Criminal Offences Classification
In England, criminal cases are split up into categories. The nature and seriousness of the offence will determine which part of the Courts system the case is heard in.
This page outlines the basics of the classification and Courts system.
Magistrates Court & Crown Court
The Magistrates Court is generally the Court that people first have to go to when they are facing a criminal case.
As a general rule the Magistrates Court will deal with less serious offences and they will refer more serious offences to the Crown Court.
Examples of the type of offences that will only be dealt with by the Crown Court include murder, robbery and most sexual offences.
Offences such as assault may be tried in either the Magistrates or the Crown Court and the decision where to hear the case will depend on the seriousness of the crime in question.

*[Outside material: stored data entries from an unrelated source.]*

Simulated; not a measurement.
{"formula": "Ag4Ga", "space_group": "Fdd2", "property": "Bader charges", "method": {"name": "r²SCAN, with Bader's analysis of the density", "program": "our DFT code", "known_error": "In our tests on over 100 crystals, our DFT code's and VASP's mean charges of an element differed by 0.01 e in the median, and by about 0.3 e at most, in perchlorates, where our DFT code's match a calculation with all the electrons."}, "notes": ["A Bader charge is not an oxidation state: in a salt it's usually smaller, and in an alloy it also counts how the atoms share the space.", "Our own script averages the atoms' charges, and gives any maximum of the density on a bond between two like atoms of a non-metal or metalloid to those atoms.", "Electrons between the atoms, as in an electride, count as an atom's unless the density has a maximum there.", "The remaining notes are on the crystal's structure and ground state.", "Another structure of this formula, one from Alexandria in space group I4/m, lies 10 meV per atom below the crystal."], "structure": {"cell": {"a": 9.867, "b": 13.567, "c": 5.118}, "sites": [["Ag", "16b", 0.0386, 0.1985, 0], ["Ag", "16b", 0.0468, 0.0999, 0.5137], ["Ga", "8a", 0, 0, 0.0584]], "relaxed_in": "r²SCAN", "starting_structure": "a calculated one from the Alexandria database"}, "values": {"mean_charges_e": {"Ag": -0.07, "Ga": 0.29}, "mean_basin_volumes_Å3": {"Ag": 17.5, "Ga": 15.5}}, "ground_state": {"method": "r²SCAN", "program": "our DFT code", "energy_above_hull_meV_per_atom": 31, "magnetic_order": "none"}, "run_times": {"this_property": ["Our DFT code, r²SCAN single point with Bader charges (10 atoms, 500 k-points): 39 s on 4 vCPUs (AMD EPYC)."]}}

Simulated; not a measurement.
{"formula": "Y3Ni3Ga8", "space_group": "Cm", "property": "plasma frequency and Fermi velocity", "method": {"name": "r²SCAN", "program": "The DFT code and BoltzTraP2 26.3.1", "known_error": "In our tests on 28 metals, its plasma frequencies missed the measured ones by 13% in the median and were mostly too high, most of all in the magnets Fe and FeSn, at 1.7 and 2.6 times the measured."}, "notes": ["BoltzTraP2 interpolated the bands from 686 irreducible k-points. The sums over the Fermi surface are at 300 K, without spin–orbit coupling. The plasma frequency is Drude's, unscreened. All electrons are taken to have one mean free path λ, which isn't calculated. Correlations that make electrons heavier are left out."], "values": {"plasma_frequency_eV": 3.49, "rms_fermi_velocity_1e5_m_per_s": 4.27, "resistivity_times_mean_free_path_1e-16_ohm_m2": 18.1, "lowest_plasma_frequency_eV": 2.44, "highest_plasma_frequency_eV": 4.55, "resistivity_times_mean_free_path_along_best_axis_1e-16_ohm_m2": 11.0, "resistivity_times_mean_free_path_along_worst_axis_1e-16_ohm_m2": 33.7}, "structure": {"cell": {"a": 15.442, "b": 4.109, "c": 9.492, "beta": 127}, "sites": [["Y", "2a", 0, 0, 0], ["Y", "2a", 0.2981, 0, 0.2878], ["Y", "2a", 0.6245, 0, 0.6209], ["Ni", "2a", 0.6452, 0, 0.0092], ["Ni", "2a", 0.6514, 0, 0.2783], ["Ni", "2a", 0.968, 0, 0.3182], ["Ga", "2a", 0.1518, 0, 0.4117], ["Ga", "2a", 0.1513, 0, 0.8841], ["Ga", "2a", 0.3084, 0, 0.8062], ["Ga", "2a", 0.4646, 0, 0.732], ["Ga", "2a", 0.468, 0, 0.1987], ["Ga", "2a", 0.8061, 0, 0.5803], ["Ga", "2a", 0.8066, 0, 0.0298], ["Ga", "2a", 0.9651, 0, 0.5592]], "relaxed_in": "r²SCAN", "starting_structure": "a calculated one from the Materials Project"}, "ground_state": {"method": "r²SCAN", "program": "dft", "energy_above_hull_meV_per_atom": 62, "magnetic_order": "none"}, "notes_on_the_results": {"notes": ["The plasma frequency is 4.55 eV along b, 3.14 at 6° from c and 2.44 at 6° from the normal to the bc plane, with a root mean square of 3.49. On their own k-mesh, these sums have 0.44 states per eV and atom at the Fermi level.", "The resistivity times λ is 11.0 × 10⁻¹⁶ Ω m² along b, 22.2 at 3° from c and 33.7 at 3° from the normal to the bc plane, with a harmonic mean of 18.1."]}, "run_times": {"this_property": ["r²SCAN single point with band energies, 5 runs (14 atoms, 225 k-points): from 20 s (bands at 95 k-points) to 66 s (bands at 686 k-points) on 16 vCPUs, summing to 4.0 min.", "BoltzTraP2, band interpolation and Boltzmann transport, 3 runs (14 atoms, 8 bands): from 3 s (95 irreducible k-points) to 6 s (686 irreducible k-points) on 4 vCPUs (Intel Xeon), summing to 12 s.", "Together these used 65 vCPU-minutes."]}}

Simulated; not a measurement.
{"formula": "BaMg2BiSb", "space_group": "P3m1", "property": "electronic permittivity and Born charges", "method": {"name": "HSE06 perturbation theory, with the ions held, on the structure from r²SCAN+rVV10", "program": "dft", "known_error": "In our tests of HSE06 on 19 crystals without moments, the electronic permittivity was typically 2% from the measured one, and at worst 35% too low."}, "notes": ["The indices and the reflectance, at normal incidence, hold well below the gap and above the vibrations, and the polarisability is by Clausius and Mossotti's relation. A single permittivity is a mean over directions, and the single index and the reflectance follow from the mean electronic permittivity. The principal indices are listed lowest first, and the birefringence is their spread.", "Tensors have x along a and y in the plane of a and b, and a Born tensor is that of the atom at its site's listed position, with a row for each direction of the field. An element's sites are numbered in the structure's order.", "The structure's stability wasn't tested in HSE06.", "The values leave out spin–orbit coupling.", "The remaining notes are on the crystal's structure and ground state.", "Without spin–orbit coupling, the gap in r²SCAN+rVV10 of a compound of Pb, Bi or Po can be far wider than the real one, as it is in PbTe and Bi₂Te₃.", "With spin–orbit coupling a gap in r²SCAN+rVV10 is usually too narrow, so it needn't be nearer the real one than the gap without."], "caution": "Some of these results are doubtful; see the notes after them.", "values": {"electronic_permittivity": 9.62, "refractive_index": 3.1, "principal_refractive_indices": [3.096, 3.105, 3.105], "birefringence": 0.009, "reflectance_below_the_gap": 0.263, "electronic_polarisability_Å3_per_formula_unit": 29.2, "electronic_permittivity_tensor": [[9.64, 0, 0], [0, 9.64, 0], [0, 0, 9.58]], "born_charges_e": [{"site": "Ba", "mean": 2.65, "tensor": [[2.32, 0, 0], [0, 2.32, 0], [0, 0, 3.31]]}, {"site": "Mg1", "mean": 1.79, "tensor": [[1.84, 0, 0], [0, 1.84, 0], [0, 0, 1.68]]}, {"site": "Mg2", "mean": 1.74, "tensor": [[1.86, 0, 0], [0, 1.86, 0], [0, 0, 1.5]]}, {"site": "Bi", "mean": -2.97, "tensor": [[-2.93, 0, 0], [0, -2.93, 0], [0, 0, -3.04]]}, {"site": "Sb", "mean": -3.21, "tensor": [[-3.09, 0, 0], [0, -3.09, 0], [0, 0, -3.45]]}]}, "structure": {"cell": {"a": 4.817, "c": 8.196}, "sites": [["Ba", "1a", 0, 0, 0], ["Mg", "1b", "1/3", "2/3", 0.3712], ["Mg", "1c", "2/3", "1/3", 0.6168], ["Bi", "1b", "1/3", "2/3", 0.7319], ["Sb", "1c", "2/3", "1/3", 0.2647]], "relaxed_in": "r²SCAN+rVV10", "starting_structure": "a calculated one from the Open Quantum Materials Database"}, "ground_state": {"method": "r²SCAN+rVV10", "program": "dft", "energy_above_hull_meV_per_atom": 2, "magnetic_order": "none"}, "notes_on_the_results": {"notes": ["Where the gap without exact exchange is narrow or closed, as it is here, HSE06's electronic permittivity can be far off."]}, "run_times": {"this_property": ["HSE06 single point (5 atoms, 75 k-points): 16 s on 16 vCPUs (AMD EPYC).", "HSE06 DFPT permittivity and Born charges with their ground state (5 atoms, 75 k-points, 600-point k-mesh for the field's response in a reduced basis, 1,568-point k-mesh for the sum of the electric susceptibility, 18-point k-mesh for the exact exchange in that response): 6.0 min on 32 vCPUs (AMD EPYC).", "Together these used 3.3 vCPU-hours."]}}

Categories of Criminal Offence
Summary only offences
These offences will only be dealt with by the Magistrates Court and are generally less serious in nature. Examples of summary offences are less serious assault such as common assault or less serious motoring offences.
Either way offences
These are mid level offences which are more serious than summary only offences but less serious than indictable only offences. They include such offences as theft, burglary and more serious assaults such as actual bodily harm (ABH).
With either way offences, Magistrates have to decide they have sufficient sentencing powers to deal with the case if found guilty (The Magistrates Court can only give a maximum of 12 months in prison). If they decide that their powers are sufficient then the accused will have the choice of having trial in the Magistrates Court or in front of a jury in the Crown Court.
Indictable only offences
Indictable only offences are more serious offences including murder, conspiracy and sexual offences such as rape.